The 20,000 TEU container ship Ever Given may be a feature of the landscape at the Suez Canal for days or weeks, according to professional salvors. Salvage experts say that the boxship's position - wedged between both of the canal's banks like a closed butterfly valve - will make this operation more complex than simply pulling a stranded vessel off a beach. 

An eight-tug refloat attempt on Thursday morning was not successful, according to ship manager Bernhard Schulte Shipmanagement. Dutch conglomerate Boskalis (SMIT) has been contracted to lead the salvage operation, and CEO Peter Berdowski told media that the refloat will take time, depending upon how stuck the ship really is. "I can't exclude that it might take weeks," Berdowski told Dutch outlet Nieuwsuur TV. 

Images courtesy Suez Canal Authority

Well-known salvage master Capt. Nick Sloane, who runs Resolve Marine's EMEA regional operations, told Bloomberg that the tides will play a key role in the timing. The next good window for a refloat comes on Sunday and Monday, and the best conditions after that won't come for 12-14 days, he said. 

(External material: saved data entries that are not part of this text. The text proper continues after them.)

DFT results

| Crystal | System | Method | Remark | Nuclear quadrupole coupling constant C_Q of ⁷¹Ga [MHz] | Quadrupolar asymmetry parameter η_Q |
|---|---|---|---|---|---|
| a-InGaZnO4 (low density, 4.75 g/cc) | Ga atom (bonded to 4 O; 3.15 Å from the defect) at interstitial H (charge +1; as a hydroxyl; nearest metals Ga at 2.4 Å, Zn at 2.6 Å, Ga at 3.2 Å, In at 3.2 Å and Ga at 3.4 Å) | DFT-r2SCAN | such values missed their lab check; a learned potential made the glass; includes a lasting rearrangement of the glass | -8.2 | 0.74 |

First-principles data

r2SCAN meta-GGA gives F_{C} in 4H-carborundum (4H polytype, charge +1, Cs symmetry, atom: the defect's F, with 2 Si as neighbours) an angle between two F–Si bonds at the central fluorine atom of 150 °.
Task: estimate the GGA-PBEsol result for cubic intermetallic Cu7Co in Fm-3m, cubic (remark: not the ground state; without LO-TO splitting).
Answer: highest zone-center phonon 275 cm⁻¹

Q: What does GGA-PBEsol give for CsLi2TeI in I4mm?
A: The calculated band gap is 2.73 eV.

Simulation summary

When Na$_{2}$ZrSeO$_{6}$ (R$\bar{3}$) ((0001) in-plane biaxial strain of +2%) is calculated with M06-HF, the calculated band gap is 11.10 eV.
We ran HSE06 hybrid DFT on Ba$_{2}$Ni$_{2}$Sn (C2/c) and found that its calculated band gap is 0.00 eV.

Simulation summary

A Zn atom (bonded to 4 O; 3.96 Å from the defect) at interstitial H (charge -1; as H on metal; nearest metals Ga at 1.6 Å, Zn at 2.0 Å, Ga at 2.8 Å, In at 3.0 Å and Ga at 3.3 Å) in a-InGaZnO4 was studied in DFT-r2SCAN (remark: such values missed their lab check; a learned potential made the glass; usually not the lowest form at this charge; includes a lasting rearrangement of the glass), where its ⁶⁷Zn C_Q equals 30.2 MHz and its quadrupole asymmetry parameter η equals 0.60.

Preparations for removal are under way. A team from SMIT has been dispatched to the site, and they are evaluating multiple options for the response, including fuel lightering, deballasting, cargo lightering, and potentially even dredging the bottom to make space to free the ship. 

According to BSM, "initial investigations suggest the vessel grounded due to strong wind." Contrary to early accounts, the firm said that it can rule out any mechanical or engine failure as a cause of the grounding.

No injuries, pollution or cargo damage have been reported, and BSM is working with the owner, the salvor and the Suez Canal Authority to expedite the refloat. Nearly $10 billion per day in maritime commerce will be delayed by the canal closure until the vessel is removed, according to Lloyds List. Freight tracking company project44 estimates that nearly $50 billion worth of dry cargo alone has already been affected.